It’s odd that Davis assigned these minimal timekeeping duties to Williams given the defining features of the drummer's playing: high-decibel attack with thick marching band drumsticks; unpredictable all-over-the-kit fills; and the ability to squeeze and stretch tempos like silly putty. All of this made him more suited for high-wire act improvisation, preferably with musicians using large, overdriven amplifiers.
 
“I like to play loud,” Williams once said in an interview. “I believe the drums should be hit hard.” Or as he put it on another occasion: “I’m interested in the drums and I want to beat the shit out of them all the time.”
 
Three months after In a Silent Way, Williams was back in the studio with a new group of his own: The Tony Williams Lifetime, a trio committed to playing loud, hitting hard, and beating the shit out of everything.

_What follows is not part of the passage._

Computed values

With PET-OMat-S (machine-learned potential), we obtain for LaBrCl2 (Pm) a volume per atom of 28.8 A^3/atom. Calculations on WS3 (Pm-3m) with TPSS yield a bulk modulus K of 100 GPa. With EAM (force field), we obtain for Ti2Zr (P6/mmm) (+1.5% equibiaxial strain in (0001), other strain components zero) an elastic strain energy of 6.924 meV/atom and a mean biaxial stress (tension positive) of 3.654 GPa. With DFT-PBEsol, we obtain for AlScN2 (P3m1) ([0001] axis strained uniaxially by +0.75%) a volume per atom of 12.3 A^3/atom. With rigid-ion Morse (force field), we obtain for Sn2GeSiO8 (Cmm2) ((001) in-plane biaxial strain of +2%) a volume per atom of 10.7 A^3/atom. With DFT (r2SCAN), we obtain for trigonal Se (under 1 GPa) a computed direct band gap of 1.258 eV. Measurements on Se (P3221) at ambient pressure find a smallest direct gap of 1.95 eV (at an unstated temperature). With DFT-PBE, we obtain for Ta3NbTi2C6 (C2) (at 5 GPa) a volume per atom of 10.7 A^3/atom. Calculations on Zn2Mg6BN (P4/mmm) with DFT (r2SCAN) yield an E_form of -0.03 eV/atom. Calculations on SiSn (Fm-3m) with GFN1-xTB (tight binding) yield a volume per atom of 19.6 A^3/atom. Calculations on K3Sb (P63/mmc) (+2% biaxial strain in the (0001) plane) with GW (G0W0@PBE) yield a computed direct band gap of 0.723 eV. In the lab, unstrained K3Sb (α, P63/mmc) shows a band gap of 1.1 eV. With DFT-PBEsol, we obtain for Co4GeSi3 (R3) ((10-10) in-plane biaxial strain of -1%) an elastic strain energy of 2.931 meV/atom and a mean biaxial stress (tension positive) of -4.339 GPa. Calculations on AlSc2InS6 (R3) with DFT-PBEsol yield a density of 3.518 g/cm^3, an average nearest-neighbor distance of 2.452 Å, a length of lattice vector a of 6.355 Å, a c lattice constant of 17.17 Å and an average S-site bond length (4 nearest neighbors) of 2.546 Å. Calculations on NbTaC2 (P4/mmm) with DFT-PBE yield a lowest zone-centre optic mode frequency (negative when imaginary) of 176.1 cm⁻¹. With DFT-PBE, we obtain for In3AlPAs3 (Pm) (under 6 GPa) a length of lattice vector a of 5.814 Å, a length of lattice vector b of 4.127 Å, a c lattice constant of 8.248 Å, a density of 5.263 g/cm^3, an average nearest-neighbor distance of 2.463 Å and a shortest P–neighbor distance in the first coordination shell of 2.333 Å. With DFT (LDA), we obtain for NbZrHf2O8 (Amm2) (shear strain of +1.5% between the [001] and [010] directions) (remark: doubtful) an average DOS within approximately ±0.4 eV of the Fermi level of 0.313 states/eV per atom. Calculations on CdMgGeSiO6 (R3) ((0001) in-plane biaxial strain of -3%) with DFT (r2SCAN) (remark: doubtful) yield a hole effective mass (harmonic mean over directions) of 1.659 m0.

With fellow In a Silent Way player John McLaughlin and organist Larry Young (credited here as Khalid Yasin), the group recorded a furious, risky, and at times uneven debut.
 
Why uneven? On three tracks, Williams sings—or, more accurately, sing-speaks—in a gentle, high-pitched, decidedly un-rock voice, offering improvised-sounding lyrics about love and personal growth. “I told you everything is said in the bed,” he coos in “Beyond Games.” “And it shouldn’t change just ‘cause you’re wed.”
 
Though Williams wanted to bring the fury on his drum kit, he was apparently looking to more tender models for his vocal stylings: “The way that I’d like to sing would be more like Frank Sinatra or Tony Bennett,” he admitted in an interview. “I like the way they sing.”
 
Williams’s tepid vocals may date the record, but instrumental tracks like “Vashkar” sound like they came from another universe entirely. Written by composer Carla Bley, the song as first recorded in 1963 by her husband, pianist Paul Bley, feels airy, abstract, almost tentative; Lifetime transforms the tune into rollicking, barely-controlled chaos. Building from the initial sound of low murmuring hammer-ons from McLaughlin, this version explodes with Williams playing frantic, ever-shifting patterns—propulsive, not quite fills, but not exactly grooves—which recede to make space first for McLaughlin’s angular fretboard workouts, then for Young’s pulsing washes of unnerving atonal chords.
 
Emergency! was a pioneering album—arriving in record stores a year earlier than Bitches Brew—but Williams saw poor sales during his time with Polydor, in part because Lifetime bore little resemblance to the wave of popular 1970s fusion groups that followed. "Tony plays jazz-rock, not fusion," drummer Lenny White explains. "The connotation is different...Tony played grooves and beats with a jazz sensibility. He’s got Papa Jo Jones up top with his back beat stuff on the bottom with bass drum and snare, playing in-between like a great jazz drummer would.”
 
Aside from the music itself, the album’s production made it unpalatable to many audiences: Dark, distorted, and occasionally tinny, Emergency! sounds like a creature from the basement. Some critics have claimed that the album’s blown-up aesthetic is the result of carelessness; in the 1991 CD reissue liner notes, session engineer Phil Schaap blames McLaughlin’s tricky effects pedals, a broken studio organ, and an out-of-spec tape machine—and laments the session’s fatally compromised bass drum track. Yet subsequent generations of noise-loving musicians have declared the album’s distortion a feature, not a bug, and now consciously seek their own urgent, lo-fi, in-the-red sounds.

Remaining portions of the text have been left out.